Goldilocks wanted everything just right and kept moving around until she was perfectly comfortable. T. Boone Pickens doesn’t have the luxury of time, and he doesn’t believe the nation does either. He talks openly about how his plan is not the end game. In fact, he refers to his plan as merely a bridge to long-term solutions, which he says he won’t live long enough to see.
Having to become perfectly comfortable is a very demanding master. It also costs you a ton of opportunity and money. How? Because it demands that you be on time.Work with me here and I’ll show you what I mean.
Ever wish you had seen desktop computing coming before Microsoft was its own nation? Ever lament not noticing the Internet coming so long ago you’d think Al Gore stole the credit from you personally? Nearly twenty years ago one of my first mentors taught me, “If you are in the right place at the right time, you are too late. You need to be in the right place BEFORE the right time.” Well, in the words of Bill Engvall, “Here’s your sign.” In this case, it is not the sign that you said something stupid but the sign that might be stupid to ignore: the economics of green.
Business Pundit Blog makes the argument powerfully and quickly. SEFI, the Sustainable Energy Finance Initiative (supported by the UN) launched its annual Global Trends Report. Among their findings: –New investment in sustainable energy has grown 60% since last year, up to $108.4 billion from 92.6 billion in 2007.
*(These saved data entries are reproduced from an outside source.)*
Calculated properties

| Compound | Symmetry | Case | Method | Remark | Theoretical bandgap energy [eV] | lab value |
|---|---|---|---|---|---|---|
| monoclinic Mn2Pb2S3Te | Pm | - | r2SCAN+rVV10 | not the ground state | 1.08 | - |
| tetragonal Br4Cu2Fe | I-42m | - | LDA+U | - | 1.95 | - |
| tetragonal AuHfNbTa | I4/mmm | - | HSE06 | - | 0.00 | - |
| ScY2AlN4 | P2/m | - | HSE06 | - | 1.27 | - |
| Sr2N2H | C2/c | - | MVS | - | 0.00 | - |
| monoclinic Br2ClCs3H3Rb3 | Cm | - | HSE06 | - | 4.11 | - |
| TiIrGe | F-43m | - | vdW-DF3-opt2 | - | 0.00 | TiIrGe (Pnma): band gap 0 eV (a metal, no gap) |
| spinel zinc gallium oxide | Fd-3m | -0.5% uniaxial strain along [111] | HSE06 | - | 4.41 | - |
| trigonal GaInTe | P3m1 | +2% uniaxial strain along [0001], other dimensions held | HSE06 | - | 0.00 | - |
| CaMnBr5Cl | P1 | - | GW (G0W0@r2SCAN) | - | 2.28 | - |
| monoclinic CaCdS3Zn | Cm | - | r2SCAN | - | 2.56 | - |
| monoclinic palladium(II) selenate | C2/c | +1.2% uniaxial strain along [100] | HSE06 | - | 3.35 | - |
| Hf2ZrTiO8 | I-42m | - | PBEsol | - | 3.35 | - |
| trigonal GeHf3Sn2 | P3m1 | - | HSE06 | - | 0.00 | - |
| chalcostibite copper antimony disulphide | Pnma | - | BEEF-vdW | - | 0.86 | band gap 1.5 eV |
| orthorhombic Al4GaN5 | Immm | at 9 GPa | evGW0@r2SCAN | - | 5.33 | - |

–Total investment worldwide in sustainable energy: $204.9 billion
–43% of investment is going into wind; 24% to solar, and 17% to biofuels.
–In 2008, most investors come from the EU, followed by the United States, then China.
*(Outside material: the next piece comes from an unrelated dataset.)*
Calculated properties

At the r2SCAN level, the ScNiCu (100) surface (space group Cmcm) (7.9 Å thick layer) shows an electron work function of 4.0 eV.
According to optPBE-vdW, a (0001) film of Y4Ru2Ag (about 8 Å thick (on the ordered crystal's own axes), with La for the outermost Y) has an electron work function of 2.5 eV.
At the HISS level, the CaYSeS (11-20) surface (space group R3m) (4.0 Å thick layer) shows an electron work function of 2.6 eV.
According to TM, the Mg2Ir2Si (100) surface (space group P4/mbm) (9.1 Å thick layer) has an electron work function of 4.0 eV.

According to the report, global renewable energy is only at 5.4% of total capacity.
Translation: 94.6% of the opportunity has yet to be claimed. It is an economic land rush for energy. For some investors, there will be fears that they will invest in the wrong technology and be left, well, in the dust. Others will see the opportunity for niche-ownership. No one solution or even one technology will own all non-oil investment opportunities. It will likely be a class of of many technologies, many collection and distribution systems, that cater to a wide variety of user needs from municipal to commercial to residential.
Fifteen years ago, the average person had no idea how to evaluate whether a company called an ISP with a 10:1 ratio modem bank was the sign of a strong company, a weak company or a heck of a lot of attention at the drive-thru window. People learned the lingo, got behind some early deals and a lot of people made a lot of money. Did the technology evolve? Sure. Are many of those companies gone now? Yes. Many were acquired and their shareholders hit great paydays. The same may prove true for alternative energy. It may be less important which technology you pick than it is that you get involved with a solid company and get started. Whether you have the next Microsoft (long-term opportunity) or Broadcast.com (better know when to sell or else), the next Mark Cuban, the next Bill Gates, the next T. Boone Pickens, may well come from some small little company huddled in an unimpressive warehouse but just about to bust out like a rocket.
So I ask you: Are we in the right place before the right time?